Baselines. For controlled experiments, we compare the performance of our algorithm with other debiasing algorithms, either presuming a particular bias type or requiring access to additional labels containing information about bias attributes. We consider HEX proposed by Wang et al. [25], which attempts to remove texture bias using the bias-specific knowledge. We also consider REPAIR and Group DRO proposed by Li and Vasconcelos [18] and Sagawa et al. [24], requiring explicit labeling of the bias attributes. We provide a detailed description of the employed baselines in Appendix D.

Ratio of the bias-aligned samples.
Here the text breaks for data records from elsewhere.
Crystal record: Y2Fe2O5 (P42/m)

This crystal was built from La2Ni2O5 (P42/m; itself a constructed crystal) by replacing La by Y, then replacing Ni by Co, then replacing Co by Fe.

Structure relaxed by PBEsol in our DFT code. Relaxed separately: the machine-learned potential PET-OMat-S and r2SCAN (our DFT code).

Computing times, on virtual CPUs of a shared AMD EPYC server
Method | k-points | One run
PBEsol (our DFT code) | 5×5×6 | 78 s on 1 CPU
r2SCAN (our DFT code) | 5×5×6 | 98 s on 1 CPU
HSE06 (VASP) | 3×3×3 | not given
PET-OMat-S | n/a | under 1 s on 1 CPU
One run is the wall time to compute the 18-atom cell from scratch, at fixed geometry with those k-points, plus any analysis of its bands, orbitals and charges, which differs between methods.

PBEsol often misses the gap of magnetic compounds like this one. The density of states is a broadened average over interpolated bands, and can be 20% or more from the value at the Fermi level itself. The spins were started parallel, and another order may lie lower.

data_Y2Fe2O5
_symmetry_space_group_name_H-M 'P42/m'
_symmetry_Int_Tables_number 84
_cell_length_a 6.208
_cell_length_b 6.208
_cell_length_c 5.285
_cell_angle_alpha 90
_cell_angle_beta 90
_cell_angle_gamma 90
loop_
_atom_site_label
_atom_site_fract_x
_atom_site_fract_y
_atom_site_fract_z
O1 0 0 0.25
O2 0.4077 0.2059 0.2583
Fe1 0.5818 0.3361 0
Y1 0.1078 0.263 0

Property | Method and value
Formation energy (eV/atom) | PBEsol gives −2.464
Spin moment per atom (μB) | PBEsol gives 0.44, r2SCAN gives 0.89
Volume per atom (Å³) | PBEsol gives 11.31, PET-OMat-S gives 12.83
Bulk modulus (GPa) | PBEsol gives 171
Density of states within 0.4 eV of E_F (states/eV per atom) | PBEsol gives 0.38, r2SCAN gives 0.25
Shear modulus (GPa) | PBEsol gives 68

It has no band gap in PBEsol, and the states at the Fermi level are mainly Fe d. The hybrid HSE06 in our DFT code has no result, as its electronic state failed the program's own checks. The hybrid HSE12s in our DFT code has no result, as its electronic state failed the program's own checks.

At 0 K, PBEsol finds no imaginary vibration at the zone centre, though r2SCAN finds it unstable, with imaginary vibration at the zone centre (down to 1653i cm⁻¹).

In the first set of experiments, we vary the ratio of bias-aligned samples in the training dataset by selecting from $\{95.0\%,98.0\%,99.0\%,99.5\%\}$ . We experiment on Colored MNIST, and Corrupted CIFAR-10^1,2 datasets with $(a_{t},a_{b})=(\texttt{Digit},\texttt{Color})$ , and $(a_{t},a_{b})=(\texttt{Object},\texttt{Corruption})$ , respectively.

In Table 2, 3, we report the accuracy evaluated on unbiased samples and bias-conflicting samples. We observe that the proposed method significantly outperforms the baseline on all levels of ratio for bias-aligned samples. Most notably, LfF achieves 41.37% accuracy on the unbiased evaluation set for the Corrupted CIFAR-10¹ dataset with 99% bias-aligned samples, while the vanilla model only achieves 22.72%. In addition, we report the accuracy of unbiased evaluation set and bias-conflicting samples with varying levels of difficulty for the bias attributes in Appendix E.
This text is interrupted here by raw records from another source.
Crystal record: LaHg2Zn (Fm-3m)

LaHg2Zn was modelled from LaHg2Tl (R-3m) by replacing Tl by Zn.

We optimised the atoms and lattice with plane-wave PBEsol in VASP, keeping the symmetry. For comparison we relaxed it with the machine-learned potential PET-MAD-S 1.6, r2SCAN (VASP) and BLYP (Quantum ESPRESSO).

Computing times, on virtual CPUs of a shared Intel Xeon server
Method | k-points | One run
PBEsol (VASP) | 8×8×8 | not given
BLYP (Quantum ESPRESSO) | 8×8×8 | 2.7 min on 2 CPUs
r2SCAN (VASP) | 8×8×8 | not given
PET-MAD-S 1.6 | n/a | under 1 s on 1 CPU
One run is the wall time to compute the 4-atom cell from scratch, at fixed geometry with those k-points, plus any analysis of its bands, orbitals and charges, which differs between methods.

The density of states is a broadened average over interpolated bands, and can be 20% or more from the value at the Fermi level itself.

The crystal is cubic, Fm-3m (No. 225), with a = 7.183 Å. Its sites are La 4b (0, 0, 1/2); Hg 8c (1/4, 1/4, 1/4); Zn 4a (0, 0, 0).

At 0 K, PBEsol finds no imaginary vibration at the zone centre, though PET-MAD-S 1.6 finds a vibration that is very soft or unstable.

Formation energy (eV/atom): PBEsol gives −0.418, PET-MAD-S 1.6 gives −0.386
Volume per atom (Å³): PBEsol gives 23.16, PET-MAD-S 1.6 gives 23.47, r2SCAN gives 24.07, BLYP gives 26.92
Bulk modulus (GPa): PBEsol gives 69, PET-MAD-S 1.6 gives 68
Density of states at E_F (states/eV per atom): PBEsol gives 0.37, r2SCAN gives 0.36, BLYP gives 0.55
Shear modulus (GPa): PBEsol gives 9, PET-MAD-S 1.6 gives 5
Debye temperature from elasticity (K): PBEsol gives 108, PET-MAD-S 1.6 gives 78
Highest phonon at Γ (cm⁻¹): PBEsol gives 126, PET-MAD-S 1.6 gives 124

It has no band gap in PBEsol. With 11×11×11 k-points in place of 8×8×8, PBEsol gives a density of states at E_F of 0.42 states/eV per atom.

Detailed analysis of failure-based debiasing. We further analyze the specific details of our algorithm. To be precise, we first investigate the accuracies of the vanilla model and the biased, debiased models $f_{B},f_{D}$ trained by our algorithm for the bias-aligned and bias-conflicting samples. In Figure 4, we plot the training curves of each model. We observe both the vanilla model and the biased model easily achieve 100% accuracy for the bias-aligned samples. On the other hand, the vanilla model shows 50% accuracy for the bias-conflicting samples, and the biased model performs close to random guessing. From this result, we can say that our intentionally biased model only exploits the bias attribute without learning the target attribute.
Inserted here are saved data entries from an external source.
Crystal record: Na4Br3F (Pm-3m)

Na4Br3F was modelled from NaF (Fm-3m) by replacing 75% of the F by Br in an ordered pattern.

Method
GPAW relaxed the cell in PBE, with GPAW's PBE PAW data sets, plane waves to 600 eV, Gaussian smearing of 0.02 eV. A copy was also relaxed with the machine-learned potential PET-MAD-S 1.6 and r2SCAN (GPAW).

Computing times, on virtual CPUs of a shared server
Method | k-points | One run
PBE (GPAW) | 5×5×5 | 68 s on 2 CPUs
r2SCAN (GPAW) | 5×5×5 | 2.5 min on 2 CPUs
PET-MAD-S 1.6 | n/a | under 1 s on 1 CPU
One run is the wall time to compute the 8-atom cell from scratch, at fixed geometry with those k-points, plus any analysis of its bands, orbitals and charges, which differs between methods.

A machine-learned potential finds that this structure, once disturbed, distorts and gains at least 56 meV per atom. The formation energy's elemental references include the Br2 molecule.

Structure
The crystal is cubic (Pm-3m). Its primitive cell in fractional coordinates:
a, b, c = 5.825, 5.825, 5.825 Å; α, β, γ = 90°, 90°, 90°
Br 0.5 0.5 0.5
Br 0.5 0 0
Br 0 0 0.5
F 0 0.5 0
Na 0 0 0
Na 0 0.5 0.5
Na 0.5 0 0.5
Na 0.5 0.5 0

Properties
Property | PBE | PET-MAD-S 1.6 | r2SCAN
Band gap (eV) | 4.18 | n/a | 5.12
Formation energy (eV/atom) | −1.803 | −2.033 | −2.025
Volume per atom (Å³) | 24.70 | 23.64 | 23.67
Bulk modulus (GPa) | 22 | 25 | n/a
Harmonic-mean electron mass (m_e) | 0.372 | n/a | 0.382
Harmonic-mean hole mass (m_e) | n/a | n/a | 1.45
Shear modulus (GPa) | 13 | 14 | n/a
Debye temperature from elasticity (K) | 235 | 248 | n/a

In PBE the gap is direct in this ordered cell; the valence edge is mainly F p and Br p; the conduction edge is mainly Na s and Br s. Local-orbital vdW-DF-cx in the program SIESTA disagrees on the harmonic-mean hole mass, giving 1.88 m_e.

Stability
At 0 K, PBE finds it unstable, with imaginary vibration at the zone centre (down to 148i cm⁻¹).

To compare our debiased model to the vanilla model, we start by observing the accuracy gap between the bias-aligned and bias-conflicting samples. As described before, while the vanilla model easily achieves 100% accuracy for the bias-aligned samples, it cannot achieve similar performance for the bias-conflicting samples. In contrast, our debiased model shows consistent performance (about 80%) for both the bias-aligned and bias-conflicting samples. As a result, it indicates that our debiased model successfully learns the intended target attribute, while the predictions of the vanilla model heavily rely on the unintended bias attribute.

Table 4: Accuracy evaluated on the unbiased samples and bias-conflicting samples of the Colored MNIST and Corrupted CIFAR-10^1,2 dataset for ablation of the proposed algorithm. We denote our algorithm using vanilla model as biased model by Ours^†. Best performing results are marked in bold.

Dataset	Unbiased			Bias-conflicting
Dataset	Vanilla	Ours^†	Ours	Vanilla	Ours^†	Ours
Colored MNIST	50.34 $\pm$ 0.16	49.90 $\pm$ 1.67	74.01 $\pm$ 2.21	44.83 $\pm$ 0.18	44.44 $\pm$ 1.83	74.19 $\pm$ 1.94
Corrupted CIFAR-10¹	22.72 $\pm$ 0.87	25.15 $\pm$ 0.63	41.37 $\pm$ 2.34	14.24 $\pm$ 1.03	17.21 $\pm$ 0.69	39.55 $\pm$ 2.56
Corrupted CIFAR-10²	20.71 $\pm$ 0.29	22.90 $\pm$ 0.47	41.29 $\pm$ 2.08	12.11 $\pm$ 0.29	14.89 $\pm$ 0.66	40.84 $\pm$ 2.06

Contribution of GCE loss. We also test a variant of our algorithm, where we train the biased model with standard cross entropy instead of GCE. As observed in Figure 4, the model trained with standard cross entropy, denoted by Vanilla, not only exploits the bias attribute but also partially learns the target attribute. Therefore, one can expect that using such a CE-trained model as the biased model can hurt debiasing ability of our algorithm. In Table 4, we report the test performance of our debiased model trained with the CE-trained biased model instead of the GCE-trained model, denoted as Ours^†. As expected, using the CE-trained model to compute relative difficulty does not help debiasing model.

4.2 Real-world experiments

Table 5: Accuracy evaluated on the unbiased samples and bias-conflicting samples for the CelebA dataset with Gender as the bias attribute.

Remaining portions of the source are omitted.